Whenever I modify any script in a project, Unity recompiles every single script in that project.
In a non-Unity project in Visual Studio, the compiler knows that it only needs to recompile the files that have been modified, and as a result of this compilation times are very fast.
In Unity, however, compilation takes much longer than it has to. An average compile takes about 10 seconds to complete for Unity, but takes only about 2-3 seconds compiling with Visual Studio.
Why does Unity do this?
Is it possible to make it compile only modified files somehow?
Even though it may not compile absolutely every script in the project, it still compiles a whole lot of scripts that haven’t been modified, which is the problem.
thats no problem, thats standard. you can’t recompile an assembly from a single file only, the whole assembly is recompiled and as unity does not support namespaces that means all scripts of this language in the same compile step.

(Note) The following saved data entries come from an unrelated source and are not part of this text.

RbC2N3 (P21/c); ML-DFT-r2SCAN; Debye temperature: 221 K
GaAl(InO3)2 (R-3); ML-DFT-r2SCAN; Debye temperature: 576 K
Y5ZnSe5 (C2/m); ML-r2SCAN+rVV10; Debye temperature: 305 K
Ni2PdIn3 (P4/mbm); ML-DFT-r2SCAN; Debye temperature: 279 K
Ni2ScC (P4/mmm); ML-DFT-r2SCAN; Debye temperature: 484 K
Ag7V (Fm-3m); ML-DFT-r2SCAN; Debye temperature: 243 K
Pt2MgY2 (P4/mbm); ML-DFT-r2SCAN; Debye temperature: 219 K
Sr5Ni2Zr4 (P2/m); ML-DFT-r2SCAN; Debye temperature: 204 K
TlHTi3Cl9 (P-1); ML-DFT-r2SCAN; Debye temperature: 192 K
NbNaI6 (P21/c); ML-r2SCAN+rVV10; Debye temperature: 120 K
Pt5CaSb (P4/mmm); ML-DFT-r2SCAN; Debye temperature: 255 K
AgCo2Sc5 (I4/mcm); ML-DFT-r2SCAN; Debye temperature: 227 K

Properties predicted by machine learning for known or invented materials

Hf0.5Si0.37La0.13O1.94 glass | ML-r2SCAN meta-GGA (remark: a learned potential made the glass) | static dielectric constant 13
Al0.51Si0.42B0.07O1.71 glass | ML-r2SCAN+rVV10 (remark: a learned potential made the glass) | density 2.6 g/cm³
Mo3Ga/AlGaN2(0001) stack | ML-r2SCAN meta-GGA | interface energy 2.0 J/m²
Nd6WS3O9 (No. 166) | ML-r2SCAN meta-GGA (remark: without LO-TO splitting) | top optical phonon 740 cm⁻¹
BiScO4 (No. 65), point defect Si_Bi | ML-HSE06 hybrid DFT (remark: further charges may be stable) | transition level above valence band (0/-1) 1.0 eV
aluminum strontium hafnium oxynitride glass (Al0.45Sr0.31Hf0.24O0.451N0.676) | ML-r2SCAN+rVV10 (remark: a learned potential made the glass) | formation energy -2.2 eV/atom
NaMg3Sc3Ag3Pd6 (No. 216) | ML-r2SCAN meta-GGA | estimated band gap 0.0 eV
Ca3Mg3Al6Si8Au4 (No. 216) | ML-r2SCAN meta-GGA | energy of formation -0.4 eV per atom
GdSb(100)/MgO(100) stack | ML-r2SCAN+rVV10 (remark: this method failed a lab check) | work of separation 0.6 J/m²
Ga2H3KN8O2 (No. 2) | ML-r2SCAN and r2SCAN+rVV10 | static permittivity 5.3
NiNb2BSe2 (No. 156) | ML-r2SCAN meta-GGA | estimated band gap 0.0 eV
Sn0.59W0.29Zr0.12O2.29 glass | ML-r2SCAN with HSE06's shift (remark: a learned potential made the glass; this method failed a lab check) | estimated Tauc gap 3.7 eV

Al4Sr3BaB4O16 (P-1, #2) | ML-r2SCAN+rVV10 | shear modulus: 40 GPa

| Compound | Space group | Case | Method | Remark | Result |
|---|---|---|---|---|---|
| amorphous Ge42Ti28Te17Nb13 oxide | - | - | ML-r2SCAN+rVV10 | a learned potential made the glass | formation energy -2.19 eV per atom |
| Mg₄Mo₇In (101) | Amm2, #38 | - | ML-r2SCAN | - | surface energy γ 1.70 J/m2 |
| Hf₈Nb₁₈AlZnTc₂ | Pmma, #51 | - | ML-r2SCAN | - | ω_p 3.45 eV |
| amorphous SiO2/HfO2 with an oxide layer of 50% Tm and 50% P | - | - | ML-r2SCAN | a learned potential made the glass; this method failed a lab check; the HfO2 is largely crystalline | ΔVt -0.270 V |
| Hf₇SnO₁₅ | P2₁, #4 | 300 K | ML-r2SCAN+rVV10 | - | isotopically pure lattice thermal conductivity 3.23 W/mK |
| HfOs–InP(001) interface | - | - | ML-r2SCAN with HSE06 band edges | this method failed a lab check | electron Schottky barrier 0.31 eV |
| a-Al₀.₆Ta₀.₄O₁.₉/4H-SiC stack | - | - | ML-r2SCAN with hybrid band edges | a learned potential made the glass; this method failed a lab check | conduction band discontinuity (barrier for electrons) 0.66 eV |
| tetragonal V₃B₂(100) on a cubic BN(100) substrate | - | - | ML-r2SCAN+rVV10 with HSE06 band edges | this method failed a lab check | electron Schottky barrier 2.96 eV |
| orthorhombic Co₂Si(001) on a monoclinic Cu₂GeSe₃(010) substrate | - | - | ML-r2SCAN+rVV10 with HSE06 band edges | this method failed a lab check | electron Schottky barrier -0.07 eV |
| BaCoTe3 | P21/m | (10-1) surface | ML-r2SCAN+rVV10 | - | vacuum work function 4.24 eV |
| amorphous Ge₁₉Sb₁₂Se₅₉Te₁₀ | - | - | an ML model of a learned potential | - | ρ_mass 4.51 g cm⁻³ |
| orthorhombic Sr₂Si(100)/rhombohedral NaHoS₂(101̄4) heterointerface | - | - | ML-r2SCAN+rVV10 with HSE06 band edges | 4f levels left out | valence band step from NaHoS₂ to Sr₂Si 2.48 eV |
| Ta₇Sn₂H | I4/mmm, #139 | - | ML-r2SCAN | - | bulk modulus 168 GPa |
| Sc₆TeSe₂ | P2₁/c, #14 | Se vacancy diffusion, path: the easiest | ML-r2SCAN on a learned potential's paths | - | activation energy for migration 2.09 eV |
| Ba₄CaTiWO₁₁ | C2/c, #15 | - | ML-r2SCAN | - | shear elastic modulus 59 GPa |
| Ir(001) on Si2N2O(010) (sinoite structure) | - | - | ML-r2SCAN+rVV10 with HSE06 band edges | - | electron Schottky barrier 4.46 eV |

Learned estimates of DFT results for real and hypothetical materials (not simulated directly)

At the ML-r2SCAN with HSE06 band edges level, the AlN (0001)–NiSb2 interface (remark: this method failed a lab check) shows a hole injection barrier of 3.31 eV.

According to ML-r2SCAN with HSE06 band edges, the AlN (10-10)–Sc3RuC4 interface (remark: this method failed a lab check) has a hole injection barrier of 3.09 eV.

At the ML-r2SCAN with HSE06 band edges level, ScPt on diamond(001) (remark: this method failed a lab check) shows a hole injection barrier of 1.02 eV.

At the ML-r2SCAN with HSE06 band edges level, the SiGe (100)–La5Si3 interface (remark: this method failed a lab check) shows a hole injection barrier of 0.59 eV.

At the ML-r2SCAN with HSE06 band edges level, the AlGaSb2 (001)–TaCr2 interface (remark: this method failed a lab check) shows a hole injection barrier of 0.28 eV.

According to ML-r2SCAN with HSE06 band edges, Zr2Si on AlGaAs2(001) (remark: this method failed a lab check) has a hole injection barrier of 0.96 eV.

At the ML-r2SCAN with HSE06 band edges level, Ti2Cu3 on ZnO(0001) (remark: this method failed a lab check) shows a hole injection barrier of 3.19 eV.

At the ML-r2SCAN with HSE06 band edges level, the diamond (110)–Pd3Pb interface (remark: this method failed a lab check) shows a hole injection barrier of 1.36 eV.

ML-r²SCAN+rVV10 gives CuV5Te8 (C2/m) a largest atomic moment of 2.2 μB. ML-hybrid DFT (HSE06) predicts that Al4Rh2S9 (P63/mmc) has a predicted band gap with spin-orbit coupling of 2.0 eV.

But its normally no problem, we don’t see a more than 1s break even with projects having hundreds of scripts, all of them in C#
Visual Studio can produce a DLL of a Unity project by only compiling a single file, though I assume it keeps scripts that have been compiled previously around in object files or whatever C# uses. Unity does not.
It doesn’t help me much that compiling takes less than a second for you, for me it takes about 10 seconds. The project currently has over 900 .cs files.
I believe Eric is saying if you put scripts that don’t change in the standard assets folder, compile times will improve.
The best solution though is simply to buy a faster computer. My main desktop machine (which is s couple of years old) will compile complex projects in a couple of seconds, while my 6 year old, single processor machine can take several minutes.
If you read eric’s link you’ll see unity does kinda support it.
Scripts which don’t change much should go into: “Standard Assets”, “Pro Standard Assets” or “Plugins”. So all your stuff you’re not changing should go in there, which won’t be recompiled unless absolutely necessary.